We wanted to look whole village and to reach main village we had to walk a bit. But we had to come back to Kathmandu so we didn’t go there due to our limited time. While I was returning I met a little girl who is barely 7 year old. Little dark and beautiful innocent child looked little scared to talk to the stranger.
I asked her name and took her picture. She said her name is Jenisha Gurung in very low voice. She tied up her hair with her mothers old wrapper (LUNGI), TIKa on her forehead, dried booger on upper lips. Jenisha was so adorable as soon as I saw her face I felt so happy and I fall in love with her innocence look, she reminded me of my childhood.
I used to were cloths made by my mothers old wrappers sewed by our villagers tailor. Jenisha was olny tying her hair with her mothers old wrapper but when I was little boy of her age I used to wear vest (bhoto) made of my mothers wrapper and wear Bhangra ( one kind of traditional gurung dress worn by men to carry needy stuff) to put pop corn and soybeans for snacks. I had to cut grass and collect dried wood for fire dressed up like that. The more I looked at Jenisha more I was lost in my childhood memory.

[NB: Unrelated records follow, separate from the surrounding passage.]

compound & symmetry & functional & predicted band gap [eV] \\
\hline
triclinic C$_{7}$H$_{5}$CdN$_{3}$O$_{2}$ & P$\bar{1}$, No. 2 & ML-r²SCAN+rVV10 & 3.1 \\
Ca2NiO3Br (space group P4/nmm)
functional: ML-r2SCAN+U
formation energy: -2.25 eV atom⁻¹

CaMgMn3O8 (space group #164)
functional: ML-r2SCAN+U
formation energy: -2.29 eV atom⁻¹

calcium dialuminate (CaAl4O7) (space group #148)
functional: ML-r2SCAN
formation energy: -3.27 eV atom⁻¹

Ca3Sc3Cu2AuS9 (space group #1)
functional: ML-r2SCAN
formation energy: -1.76 eV atom⁻¹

Estimates, from a fitted model

For each compound: ML-estimated band gap E_g [electronvolts]; ML-estimated ΔH_f [eV per atom]; ML-estimated shear modulus [gigapascals]
Rb0.8Cs0.2YTe2 2.4 -1.60 17.2
LaVSe2O8 2.8 -2.02 32.5
BaCeSe3 1.7 -2.12 21.1
Ba1.03Sr0.97ZnWO6 3.6 -2.72 60
Cs6Sn2O6.72S0.28 [P21/c] 3.3 -1.81 12.2
Ge0.38Pb0.62Se 0.55 -0.42 18.1
Ce6Ta2Zn3As2O22 3.2 -3.02 53
B0.95In0.05P 2.1 -0.48 136
GeS0.25Se0.75 [Pnma] 1.3 -0.30 20.7
Pb0.87Ba0.13TiO3 3.6 -2.63 48.5
SrPrAgTe3 1.5 -1.38 19.9
Ca3LaTa3O12 4.6 -3.39 72
In3AgAs2Se2 0.50 -0.38 20.4
Na2Ni2O3 [#15] 2.1 -1.45 41.7
Cd13Sb10 0.47 -0.07 15.6
Si2WO7 3.9 -2.66 53
K5TeO4N [#36] 3.0 -1.39 11.5
Pb0.95Bi0.05Te0.55Se0.35S0.1 [#225] 0.25 -0.40 23.9
Ni0.08Co0.92AsS4 [#12] 1.4 -0.28 23.7
SrAl2Sn2S6 2.5 -1.18 18.9
K2BaV2S11 1.6 -1.04 11.0
Sr2La2O5 5.0 -3.41 49.8
C2PtO4 [#122] 3.0 -0.99 10.9
RbBr0.25Cl0.75 7.7 -2.19 7.4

formula & symmetry & system & method & remark & result \\
\hline
ZnInHfN3 & P3m1 & neutral nitrogen-site vacancy (V_N), at the N-rich extreme & ML-r²SCAN & - & formation energy E_f 1.41 eV \\
strontium bromapatite (Sr5(PO4)3Br) & - & - & ML-r²SCAN & - & static dielectric constant 9.5 \\
BeS(110) on top of ZnSe(110) & - & - & ML-r2SCAN+rVV10 & this method failed a lab check & work per unit area to separate the interface into two free surfaces 0.28 J m-2 \\
HoNi2As2 & I4/mmm & (1 0 3)-oriented surface & ML-r²SCAN & - & specific surface energy 0.70 J m-2 \\
Pd3AgAuCu4Mn & P4mm & - & ML-r2SCAN+rVV10 & - & K0 162 GPa \\
amorphous Sn0.13Se0.67S0.2 & - & - & ML-r²SCAN & a learned potential made the glass & εs 8.9 \\
MgAg5BiS5 & P31m & (10-10) surface & ML-r2SCAN+rVV10 & - & specific surface energy 0.48 J m-2 \\
TiVSnC & P-3m1 & - & ML-r2SCAN+rVV10 & - & K0 154 GPa \\
ZrS3(001)/Cu3VSe4(100) interface & - & - & ML-r2SCAN+rVV10 with HSE06 band edges & - & valence band lineup (film measured from the substrate) -1.36 eV \\
Al0.4375Ga0.5625N/Cd0.1875Zn0.8125O on GaN(0001) & - & - & ML-HSE06 + SOC & this method failed a lab check & conduction band lineup (second layer measured from the first layer) -1.32 eV \\
Bi4MgS7 & P-3m1 & - & ML-HSE06 & - & predicted bandgap energy 1.47 eV \\
NiGe4 & P4/mmm & - & ML-r²SCAN & - & ρ(300 K) 14.9 μΩ cm \\
Y3GaCu2 & P63/mmc & (10-10) surface & ML-r2SCAN+rVV10 & - & work function 3.13 eV \\
Cd9In14GeO32 & R3m & - & ML-r²SCAN & - & predicted bandgap energy 1.23 eV \\
La3In contact on Ge(110) & - & - & ML-r²SCAN & - & interfacial energy σ -1.95 J m-2 \\
Ra6YAc(FeO3)6 & R-3 & - & ML-PBE0 & - & predicted bandgap energy 4.85 eV \\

Estimates from a network trained on simulations (not first-principles results)

ML-DFT-HSE06 run on monoclinic CaInCl5 (P21/c) finished: electronic part of the relative permittivity (εel) = 2.82
ML-DFT-r2SCAN run on orthorhombic CuCa2(SiO3)2F2 (Cmcm) finished: electronic part of the relative permittivity (εel) = 2.81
A fitted model's guesses for real and hypothetical materials (not calculations)

When an intermetallic Y5Zr(120) slab (space group Amm2) is calculated with ML-r²SCAN, the r²SCAN adsorption energy of OH is -3.0 eV. When the (001) surface of TbMg6CuSi10Pt12 (space group P-1) is calculated with ML-RPBE, the DFT (RPBE) adsorption energy for C* is 3.3 eV. When a C2ZnN(010) slab (space group Cmcm) is calculated with ML-RPBE, the DFT (RPBE) adsorption energy for N* is 1.8 eV. When a (110)-oriented surface of YAlO3 (yttrium aluminum oxide) (space group Pnma) is calculated with ML-RPBE, the CO adsorption energy (RPBE) is -0.4 eV. When the (121) surface of Li3AgO2 (space group Ibam) is calculated with ML-RPBE, the DFT (RPBE) adsorption energy for N* is 2.2 eV. We ran ML-RPBE on a (0001)-oriented surface of Ho2CuGe3 (holmium copper germanide) (space group P3m1) and found that its DFT (RPBE) adsorption energy for N* is -0.6 eV. When an intermetallic V2Ni2In(100) slab (space group P4_2/mnm) is calculated with ML-RPBE, the DFT (RPBE) adsorption energy for C* is 1.3 eV. When an intermetallic ZrNi4Be(10-11) slab (space group R3m) is calculated with ML-RPBE, the DFT (RPBE) adsorption energy for H* is -0.7 eV. When a (100)-oriented surface of LaMn2Al2C (lanthanum manganese aluminum carbide) (space group P4/mmm) is calculated with an ML model of the study of adsorption in HSE06 (starting from r2SCAN's structures), the HSE06 adsorption energy of OH is -1.7 eV. We ran an ML model of the study of adsorption in HSE06 (starting from r2SCAN's structures) on an intermetallic NdPt3Ga2(20-21) slab (space group P6/mmm) and found that its adsorption energy E_ads of N at the HSE06 level is 0.1 eV. When an intermetallic Pd5Cu2Au(101) slab (space group I4/mmm) is calculated with an ML model of the study of adsorption in HSE06+D4 (starting from r2SCAN's structures), the E_ads of CO (HSE06+D4) is -2.2 eV. We ran an ML model of the study of adsorption in HSE06+D4 (starting from r2SCAN+rVV10's structures) on a (102)-oriented surface of RbBaTaS4 (rubidium barium tantalum sulfide) (space group Pnma) and found that its HSE06-D4 E_ad of O is 1.5 eV. When an intermetallic Ti3In7(001) slab (space group C2/m) is calculated with an ML model of the study of adsorption in HSE06 (starting from r2SCAN's structures), the adsorption energy E_ads of N at the HSE06 level is -0.8 eV. We ran ML-RPBE on a (0001)-oriented surface of ZnTe2 (zinc telluride) (space group P-3m1) and found that its DFT (RPBE) adsorption energy for H* is 0.5 eV. We ran ML-r²SCAN on an intermetallic Pd2Ru(201) slab (space group C2/m) and found that its fluorine adsorption energy calculated with the r²SCAN functional is -0.2 eV. We ran ML-RPBE on a (11-21)-oriented surface of MoFeP (molybdenum iron phosphide) (space group P-62m) and found that its DFT (RPBE) adsorption energy for N* is -1.1 eV.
{"formula": "ZrPt3 on InGaP2(110)", "xc": "ML-r2SCAN meta-GGA", "interfacial energy per unit area (γ_int) [J/m^2]": 0.76}
{"formula": "Au3Cu on 4H-SiC(000-1)", "xc": "ML-r2SCAN meta-GGA", "interfacial energy per unit area (γ_int) [J/m^2]": 1.38}
{"formula": "Ti2AlC on InAlP2(110)", "xc": "ML-r2SCAN meta-GGA", "interfacial energy per unit area (γ_int) [J/m^2]": -0.04}
{"formula": "Sc3Si5/ZnO (0001) interface", "xc": "ML-r2SCAN meta-GGA", "interfacial energy per unit area (γ_int) [J/m^2]": -4.64}
{"formula": "MoNi3/6H-SiC (000-1) interface", "xc": "ML-r2SCAN meta-GGA", "interfacial energy per unit area (γ_int) [J/m^2]": 1.40}
{"formula": "Sc3RuC4 on InAlP2(001)", "xc": "ML-r2SCAN meta-GGA", "interfacial energy per unit area (γ_int) [J/m^2]": -0.47}
{"formula": "Ti5Si3/CdS (0001) interface", "xc": "ML-r2SCAN meta-GGA", "interfacial energy per unit area (γ_int) [J/m^2]": -0.41}
{"formula": "GdSi/diamond (110) interface", "xc": "ML-r2SCAN meta-GGA", "interfacial energy per unit area (γ_int) [J/m^2]": 3.79}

One day my grandpa traded velvet cap with tobacco for me. Because I wanted to wear it from long time. I was very happy to get to wear that velvet cap sewed by local tailor named Dhume Damai. I even wore that velvet cap to school and our seniors teased me for wearing cap like that. Jenisha became familiar with me and she was looking at my camera curiously. While I was trying to take her picture one giant man came to us and ordered her to greet me then she get nervous again.
I gave her my camera and show her picture which I took earlier. She was amazed and happy to see her own photographs on my camera. After a while her few friends came near to us. I took pictures of all of them, they were doing whatever I told them to do.
Children looks so happy to do so. They were friendly to me like we were friend for very long time. Till then my friends have finished distributing relief material, they were waiting for me to have snacks and returning back to Kathmandu. Then I left my little friend Jenisha and her friend there. While we were returning from there, I met Jenisha again with her mother and her little sibling. Her little sister was injured in her head and had bandaged.
I asked their mother her age and she was exactly of my daughters age. Jenisha brought her mother there to show her photographs which I took earlier. My friend were telling me to hurry, it’s already 05:30pm we have to cross Melamchi till dusk otherwise we won’t be able to reach Kathmandu. Then I farewelled Jenisha and her family, then left them behind. After I arrived to Kathmandu, I transport all the photographs to my computer of Sindhupalchok folder. Whenever I open Sindhupalchok folder I remember the day of Sindhupalchok, Jenisha and my childhood.